The management of bookmarks
These apps have not changed much in terms of their inner workings: tallies of "upvotes" (likes, plus-ones, reactions, "updoots" ... what have you) and "subscribers" (followers, friends ... you get the picture) still prevail. However, I one should find more value in features such as "bookmarks" (or playlists, galleries, etc.)
The comeback of blogging
The final destination for all this "information gathering" remains unclear. Perhaps it stems from the need to organize sets of knowledge or even "bits of stimuli" into some sort of coherent, holistic system. The old personal blog might also come back into fashion. Especially with a well-designed or custom-made platform, one can build without even the sky as the limit.
Bookmark management and blogging have become more important than making more friends. In fact, it might just help with the quality of existing friends.

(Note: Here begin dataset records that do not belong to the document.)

Estimates, from a fitted model

For each compound: ML-estimated band gap [electron-volts]; ML-estimated T_m [K]
cubic Cs$_{0.7}$Rb$_{0.3}$Cl (Fm$\bar{3}$m, No. 225) is 8.05 908
Zn$_2$W$_3$O$_8$ is 1.81 1635
Cs$_2$Sn$_{2.4}$Pt$_{0.6}$S$_4$ is 1.83 959
monoclinic Na$_4$MgGe$_{1.96}$Sn$_{0.04}$Se$_6$ (C2, No. 5) is 2.47 962
tetragonal Mn$_{0.22}$W$_{0.78}$O$_3$ (P4/nmm, No. 129) is 2.30 1235
triclinic CoV$_{0.5}$Ti$_{1.5}$SO$_7$ (P$\bar{1}$, No. 2) is 2.12 1219
RbZn1.4Ca0.6CoCl2O3 is 3.58 1154
KTaSe$_2$O$_7$ is 4.52 1126
Tm$_3$O$_4$ is 5.00 2673
Rb$_{1.92}$Tl$_{0.08}$ReCl$_6$ is 2.09 824
Cs$_{0.05}$Na$_{0.95}$F is 10.78 1192
monoclinic Sb$_{0.48}$P$_{0.52}$ (P2/c, No. 13) is 0.89 881
BaClNdO$_2$ is 4.81 1994
La4S3O4 is 2.79 1935
GeBi$_{1.8}$Sb$_{0.2}$Te$_4$ is 0.24 825
Na$_2$S$_{0.6}$Se$_{0.4}$O$_4$ is 5.44 989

Following topics over following people
In the 2010's, we probably all used to follow people (or more accurately, accounts by people). Nowadays, the tendency has shifted towards following topics. The internet has now become a banal tool for information gathering. It simply serves the purpose of helping the "irl" (in real life, to use an old acronym).
No more following of "celebrities" or "big accounts" but simply following ideas! Insights over influencers!
Discarding some apps
Deleting apps don't necessarily mean they "suck". One just no longer has the mental bandwidth to scroll through more than six or seven apps every day. Also, to name-drop Metcalfe's Law (the idea that an app is more useful if more people use it), not much activity (that interests me) happens on many other apps with which we still have accounts: does anyone still use Facebook?
We all have to pick our battles (or more accurately, battlefields)!